WHAT IS REQUIRED>
Using the passage on public worship below, answer the following:
(a) If the Dissenters make long prayers, at the expense of what alone do they make them?
(b) In how many days, according to the three alternatives listed, may one day be given to celebrating public worship?
(c) What will man offer "while he is sensible of blessings"?

But, with regard to those practices of suberabundant devotion, which have drawn down upon them the indignation of the critic, it is the opinion of those who best know the Dissenters of the present day, that they might have been suffered to fall quietly of themselves; they are supported by no authority, defrayed by no impost. If they make long prayers, it is at the expense only of their own breath and spirits ; no widows' houses are devoured by it. If the present generation yawn and slumber over the exercises, which their fathers attended with pious alacrity, the sons will of course learn to shorten them. If the disposition of their public services wants animation, as perhaps it does, the silent pews will be deserted one by one, and they will be obliged to seek some other mode of engaging the attention of their audience. But modes and forms affect not the essence of public worship; that may be performed with a form or without one; by words alone, or by symbolical expressions, combined with or separated from instruction; with or without the assistance of a particular order appointed to officiate in leading the devotions; it may be celebrated one day in seven, or in eight, or in ten; in many of these particulars a certain deference should be had to the sentiments of that society with which, upon the whole, we think it best to connect ourselves, and as times and manners change, these circumstances
will vary; but the root of the practice is too strongly interwoven with the texture of the human frame ever to be abandoned. While man has wants, he will pray ; while he is sensible of blessings, he will offer praise ; while he has common wants and common blessings, he will pray and praise in company with his fellows; and while he feels himself a social being, he will not be persuaded to lay aside social worship.

GIVEN DATA>
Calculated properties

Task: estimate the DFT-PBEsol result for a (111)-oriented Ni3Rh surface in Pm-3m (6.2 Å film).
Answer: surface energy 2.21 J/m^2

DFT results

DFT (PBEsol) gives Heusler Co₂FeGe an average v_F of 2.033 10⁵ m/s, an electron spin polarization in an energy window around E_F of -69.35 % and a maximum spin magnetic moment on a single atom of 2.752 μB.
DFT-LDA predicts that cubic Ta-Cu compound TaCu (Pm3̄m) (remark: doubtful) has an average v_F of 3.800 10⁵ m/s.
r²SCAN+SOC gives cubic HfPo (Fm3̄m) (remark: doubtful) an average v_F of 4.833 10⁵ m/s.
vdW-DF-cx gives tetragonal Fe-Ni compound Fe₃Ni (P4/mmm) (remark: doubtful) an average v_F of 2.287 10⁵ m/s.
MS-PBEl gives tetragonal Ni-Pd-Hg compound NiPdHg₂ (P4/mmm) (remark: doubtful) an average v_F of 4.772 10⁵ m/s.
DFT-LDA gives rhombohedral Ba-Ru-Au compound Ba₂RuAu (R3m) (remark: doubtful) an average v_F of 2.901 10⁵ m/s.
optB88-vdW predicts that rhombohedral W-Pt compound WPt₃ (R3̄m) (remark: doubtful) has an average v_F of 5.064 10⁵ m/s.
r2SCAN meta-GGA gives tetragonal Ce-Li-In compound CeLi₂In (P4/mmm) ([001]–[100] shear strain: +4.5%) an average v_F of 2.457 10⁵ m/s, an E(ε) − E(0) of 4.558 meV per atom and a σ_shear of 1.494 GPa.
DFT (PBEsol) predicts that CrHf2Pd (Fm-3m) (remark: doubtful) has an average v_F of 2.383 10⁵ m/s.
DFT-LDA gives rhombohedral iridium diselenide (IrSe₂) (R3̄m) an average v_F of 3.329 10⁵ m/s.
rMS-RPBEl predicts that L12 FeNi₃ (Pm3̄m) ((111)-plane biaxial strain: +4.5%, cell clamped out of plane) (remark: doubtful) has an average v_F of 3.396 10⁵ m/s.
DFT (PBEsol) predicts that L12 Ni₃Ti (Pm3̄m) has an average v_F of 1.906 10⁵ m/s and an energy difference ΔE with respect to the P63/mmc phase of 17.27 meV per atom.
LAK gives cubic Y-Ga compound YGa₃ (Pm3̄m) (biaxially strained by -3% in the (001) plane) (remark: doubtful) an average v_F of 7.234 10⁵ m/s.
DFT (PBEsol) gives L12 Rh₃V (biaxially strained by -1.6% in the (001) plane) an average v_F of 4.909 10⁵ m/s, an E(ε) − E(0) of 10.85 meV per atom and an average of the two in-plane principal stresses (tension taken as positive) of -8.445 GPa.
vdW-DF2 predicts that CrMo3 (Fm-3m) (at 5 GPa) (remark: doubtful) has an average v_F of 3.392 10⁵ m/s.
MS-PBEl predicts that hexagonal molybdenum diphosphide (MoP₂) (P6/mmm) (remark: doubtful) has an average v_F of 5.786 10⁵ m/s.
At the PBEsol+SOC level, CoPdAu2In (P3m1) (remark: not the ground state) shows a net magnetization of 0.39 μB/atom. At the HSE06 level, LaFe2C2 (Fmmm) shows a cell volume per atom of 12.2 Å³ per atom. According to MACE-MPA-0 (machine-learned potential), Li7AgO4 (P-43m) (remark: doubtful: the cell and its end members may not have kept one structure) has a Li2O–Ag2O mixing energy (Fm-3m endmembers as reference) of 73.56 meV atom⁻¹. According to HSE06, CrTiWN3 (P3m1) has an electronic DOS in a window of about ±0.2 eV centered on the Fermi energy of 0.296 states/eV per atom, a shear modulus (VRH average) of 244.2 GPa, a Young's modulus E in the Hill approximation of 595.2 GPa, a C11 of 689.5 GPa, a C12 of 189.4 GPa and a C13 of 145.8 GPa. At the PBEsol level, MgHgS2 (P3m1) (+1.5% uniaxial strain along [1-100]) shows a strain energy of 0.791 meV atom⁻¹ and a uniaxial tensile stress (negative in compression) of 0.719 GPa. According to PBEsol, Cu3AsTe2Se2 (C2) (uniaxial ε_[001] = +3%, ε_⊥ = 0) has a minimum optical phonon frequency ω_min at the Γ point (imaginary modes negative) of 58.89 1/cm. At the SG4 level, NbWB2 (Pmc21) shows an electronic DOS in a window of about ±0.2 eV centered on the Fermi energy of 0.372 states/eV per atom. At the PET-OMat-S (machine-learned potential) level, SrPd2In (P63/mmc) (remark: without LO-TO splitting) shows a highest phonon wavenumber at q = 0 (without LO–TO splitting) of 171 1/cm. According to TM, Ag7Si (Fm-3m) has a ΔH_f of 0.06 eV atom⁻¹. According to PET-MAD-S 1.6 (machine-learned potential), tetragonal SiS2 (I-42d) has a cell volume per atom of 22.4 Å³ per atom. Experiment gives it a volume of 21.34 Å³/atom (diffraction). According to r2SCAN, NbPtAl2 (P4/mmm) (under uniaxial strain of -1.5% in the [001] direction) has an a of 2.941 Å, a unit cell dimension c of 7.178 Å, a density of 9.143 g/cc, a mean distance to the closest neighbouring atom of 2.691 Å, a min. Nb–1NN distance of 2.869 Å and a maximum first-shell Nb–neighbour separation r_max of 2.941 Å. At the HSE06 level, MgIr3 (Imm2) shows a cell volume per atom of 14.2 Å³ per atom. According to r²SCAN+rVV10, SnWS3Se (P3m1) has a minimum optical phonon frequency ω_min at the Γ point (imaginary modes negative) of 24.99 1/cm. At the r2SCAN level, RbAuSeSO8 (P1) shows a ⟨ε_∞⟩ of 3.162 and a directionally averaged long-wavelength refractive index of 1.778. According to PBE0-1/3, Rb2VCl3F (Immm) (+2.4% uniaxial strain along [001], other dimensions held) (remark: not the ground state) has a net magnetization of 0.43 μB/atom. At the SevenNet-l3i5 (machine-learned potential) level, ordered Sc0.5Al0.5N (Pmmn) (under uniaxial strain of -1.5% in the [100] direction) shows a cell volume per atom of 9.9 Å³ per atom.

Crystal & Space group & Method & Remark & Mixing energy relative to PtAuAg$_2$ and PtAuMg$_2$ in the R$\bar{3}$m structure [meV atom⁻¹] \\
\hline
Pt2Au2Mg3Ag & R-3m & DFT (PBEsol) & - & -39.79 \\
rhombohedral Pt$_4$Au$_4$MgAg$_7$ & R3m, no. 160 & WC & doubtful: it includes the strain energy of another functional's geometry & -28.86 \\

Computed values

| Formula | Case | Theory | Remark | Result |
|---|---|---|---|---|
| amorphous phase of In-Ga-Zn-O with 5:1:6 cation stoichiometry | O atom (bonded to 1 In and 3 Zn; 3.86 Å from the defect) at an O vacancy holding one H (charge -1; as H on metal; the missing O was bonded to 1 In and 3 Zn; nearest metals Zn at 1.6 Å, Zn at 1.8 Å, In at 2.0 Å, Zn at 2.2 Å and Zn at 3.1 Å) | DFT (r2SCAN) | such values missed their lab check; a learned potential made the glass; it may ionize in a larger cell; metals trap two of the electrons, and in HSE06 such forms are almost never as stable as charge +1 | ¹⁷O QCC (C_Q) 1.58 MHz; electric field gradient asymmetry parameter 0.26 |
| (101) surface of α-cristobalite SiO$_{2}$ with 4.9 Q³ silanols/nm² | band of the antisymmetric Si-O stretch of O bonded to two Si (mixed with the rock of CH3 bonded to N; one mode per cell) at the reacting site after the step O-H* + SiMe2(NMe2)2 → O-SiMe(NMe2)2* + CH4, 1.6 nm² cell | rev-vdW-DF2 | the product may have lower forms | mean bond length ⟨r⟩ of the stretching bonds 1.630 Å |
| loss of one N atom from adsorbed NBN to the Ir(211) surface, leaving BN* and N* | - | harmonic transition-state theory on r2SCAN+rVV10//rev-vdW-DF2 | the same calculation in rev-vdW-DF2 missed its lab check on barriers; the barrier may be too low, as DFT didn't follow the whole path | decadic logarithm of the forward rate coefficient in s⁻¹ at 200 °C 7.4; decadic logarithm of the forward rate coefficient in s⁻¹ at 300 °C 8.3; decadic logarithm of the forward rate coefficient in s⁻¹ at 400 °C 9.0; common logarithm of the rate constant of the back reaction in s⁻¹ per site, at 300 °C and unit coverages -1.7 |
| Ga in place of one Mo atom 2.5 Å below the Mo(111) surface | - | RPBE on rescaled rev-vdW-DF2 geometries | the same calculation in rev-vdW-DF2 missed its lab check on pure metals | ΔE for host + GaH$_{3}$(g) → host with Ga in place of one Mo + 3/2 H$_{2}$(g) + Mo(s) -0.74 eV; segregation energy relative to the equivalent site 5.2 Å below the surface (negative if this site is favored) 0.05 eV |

ANSWER FOR THIS EXERCISE>
(a) Their own breath and spirits.
(b) Seven, eight, or ten.
(c) Praise.